Central claim rests on unverified assumption that Reuter fixed point is minimally affected by dust matter when deducing χ

specific steps
  1. other [Abstract]
    "The specific functional form of χ is deduced from Asymptotically Safe gravity, under the key assumption that the Reuter fixed point remains minimally affected by the presence of matter. As a consequence the gravitational coupling vanishes at high energies. [...] Consequently, the resulting global spacetime geometry remains devoid of singularities at all times."

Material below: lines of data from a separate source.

CuP (space group P63/mmc) by ML-r²SCAN => E-modulus 109 GPa
KMgRhCl₆ (potassium magnesium rhodium chloride) (space group P312) by ML-r²SCAN+rVV10 => effective mass of holes in the c direction 10.2 m₀
Sr-Mg-Au-Ga compound Sr₂MgAu₃Ga₄ (space group P4̄m2) by ML-r²SCAN => ε_1 at 633 nm -10.0
BaSrGaSiN (space group P21/m) by ML-r²SCAN+rVV10 shifted to the HSE06 gap => birefringence value (Δn) at λ = 589 nm 0.91
RbLiO (rubidium lithium oxide) (space group Pnma) by ML-r²SCAN => strongest IR peak position 511 1/cm
Sr4OS3 (space group R-3m) by ML-r²SCAN and r²SCAN+rVV10 => lattice contribution to the permittivity ε_latt 8.4
ordered Mg₀.₇₅Cd₀.₂₅S (space group Pmn2₁) by ML-r²SCANh => ρ 2.81 g/cm³
Cs3Sb2I9 (space group P-3m1) by ML-r²SCAN+rVV10 shifted to the HSE06 gap => theoretical maximum power conversion efficiency of a 0.5 μm thick solar cell from direct absorption 20.3 %
Mg₃Ga₂Cl₈ (magnesium gallium chloride) (space group C2/m) by ML-r²SCAN+rVV10 shifted to the HSE06 gap => direct absorption coefficient at 589 nm 0.0 per μm
CuGaSeS (space group Pmc2₁), neutral Ga vacancy (V_Ga), Ga-rich limit by ML-r²SCAN => defect formation energy without geometry optimisation 3.35 eV
InTi₄N₃ (indium titanium nitride) (space group P6₃/mmc) by ML-r²SCAN => SOC-corrected cohesive energy 5.99 eV atom⁻¹
Ca2Ag4F3Yb (space group Pmm2) by ML-r²SCAN (remark: probably metallic, and in good metals electrons carry most of the heat) => theoretical minimum κ_L 0.580 W/m-K
Hf2MnCu (space group P4/mmm) by ML-r²SCAN => single-crystal elastic constant C11 184 GPa
AgCo₂P₃O₁₀ (space group I4₁/amd) by ML-r²SCAN+U shifted to the HSE06 gap => theoretical maximum power conversion efficiency of a 0.5 μm thick solar cell from direct absorption 0.0 %
Ta₃Pd₈W₄Se (tantalum palladium tungsten selenide) (space group P4/mbm), (211) face by ML-r²SCAN => direction-averaged surface stress (tensile positive) 2.28 N/m
Si₇SnB₃N₁₃ (space group P1̄) by ML-DD-r²SCANH with spin-orbit coupling => difference between the lowest direct and fundamental band gaps (E_dir − E_g) in DD-r2SCANH 0.186 eV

monolayer PtTe2 on ZrTe2 by ML-r2SCAN+rVV10 -> unrelaxed work of adhesion 0.3 J/m²
monolayer α-In2Se3 (octahedral In down) on ZrN(100) by ML-r2SCAN+rVV10 -> unrelaxed work of adhesion 2.0 J/m²
single-layer bismuth telluride on a platinum(100) electrode by ML-r2SCAN+rVV10 -> unrelaxed work of adhesion 2.5 J/m²
monolayer MoTe2 on 1T-TaSe2 by ML-r2SCAN+rVV10 -> unrelaxed work of adhesion 0.3 J/m²
single-layer tin monosulfide on an iridium oxide (110) electrode by ML-r2SCAN+rVV10 -> unrelaxed work of adhesion 2.6 J/m²
single-layer germanium selenide on a ruthenium(0001) electrode by ML-r2SCAN+rVV10 -> unrelaxed work of adhesion 2.5 J/m²
single-layer platinum ditelluride on a nickel disilicide (111) electrode by ML-r2SCAN+rVV10 -> unrelaxed work of adhesion 0.8 J/m²
single-layer hafnium disulfide on a molybdenum(110) electrode by ML-r2SCAN+rVV10 -> unrelaxed work of adhesion 2.1 J/m²
single-layer hafnium disulfide on a zirconium ditelluride electrode by ML-r2SCAN+rVV10 -> unrelaxed work of adhesion 0.2 J/m²
single-layer tin selenide on a vanadium(110) electrode by ML-r2SCAN+rVV10 -> unrelaxed work of adhesion 4.4 J/m²
monolayer TiS3 on Au(100) by ML-r2SCAN+rVV10 -> unrelaxed work of adhesion 0.7 J/m²
single-layer platinum diselenide on a CuZn(110) electrode by ML-r2SCAN+rVV10 -> unrelaxed work of adhesion 0.9 J/m²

Sr2LaTaSb4 [Pmn21] by ML-r²SCAN => highest longitudinal phonon frequency at gamma 197 cm-1
orthorhombic CaH₃₂C₂₂S₂O₁₁ [Cmc2₁] by ML-r²SCAN => highest longitudinal phonon frequency at gamma 3428 cm-1
cubic GaTmF₆ [Fm-3m] by ML-r²SCAN => highest longitudinal phonon frequency at gamma 653 cm-1
tetragonal lead tetrafluoride [I4/mmm] by ML-r²SCAN+rVV10 => highest longitudinal phonon frequency at gamma 642 cm-1
monoclinic C₂S₃ [C2/m] by ML-r²SCAN+rVV10 => highest longitudinal phonon frequency at gamma 1255 cm-1
triclinic Fe₂GeO₃ [P-1] by ML-r²SCAN+U => highest longitudinal phonon frequency at gamma 676 cm-1
HfZrSnS6 [P1] by ML-r²SCAN => highest longitudinal phonon frequency at gamma 368 cm-1
rhombohedral Mo₂NiLiO₆ [R3] by ML-r²SCAN+U => highest longitudinal phonon frequency at gamma 740 cm-1
Tl3SbO3 [P213] by ML-r²SCAN+rVV10 => highest longitudinal phonon frequency at gamma 654 cm-1
triclinic yttrium oxyorthogermanate [P-1] by ML-r²SCAN => highest longitudinal phonon frequency at gamma 835 cm-1
orthorhombic MnLi₂Cl₄ [Pbam] by ML-r²SCAN+U => highest longitudinal phonon frequency at gamma 362 cm-1
orthorhombic Ca(NH₃)CO₃ [Pna2₁] by ML-r²SCAN+rVV10 => highest longitudinal phonon frequency at gamma 3621 cm-1
CaMo2O5(SeO3)2 [P-1] by ML-r²SCAN => highest longitudinal phonon frequency at gamma 1006 cm-1
orthorhombic calcium diselenite [Pbcn] by ML-r²SCAN => highest longitudinal phonon frequency at gamma 915 cm-1
triclinic Ge₃H₂C₃S [P-1] by ML-r²SCAN => highest longitudinal phonon frequency at gamma 2919 cm-1
hexagonal calcium telluride [P6₄22] by ML-r²SCAN+rVV10 => highest longitudinal phonon frequency at gamma 231 cm-1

    The functional form of χ (which suppresses G at high energies inside the dust) is obtained by assuming the Reuter fixed point is minimally shifted by matter. The no-singularity result then follows automatically from the junction conditions once this χ is adopted. Without an independent verification of the assumption via RG computation with dust, the regularity outcome reduces to the input modeling choice.

full rationale

The paper deduces the functional form of the coupling χ directly from the assumption that the Reuter fixed point of pure gravity is only minimally affected by matter. This choice forces the gravitational coupling to vanish at high energies, which then guarantees (via junction conditions) a globally regular geometry. No independent RG flow computation including dust is provided, so the singularity-free outcome is a direct consequence of the modeling assumption rather than an independent derivation. This matches the pattern of a load-bearing input assumption that forces the central result.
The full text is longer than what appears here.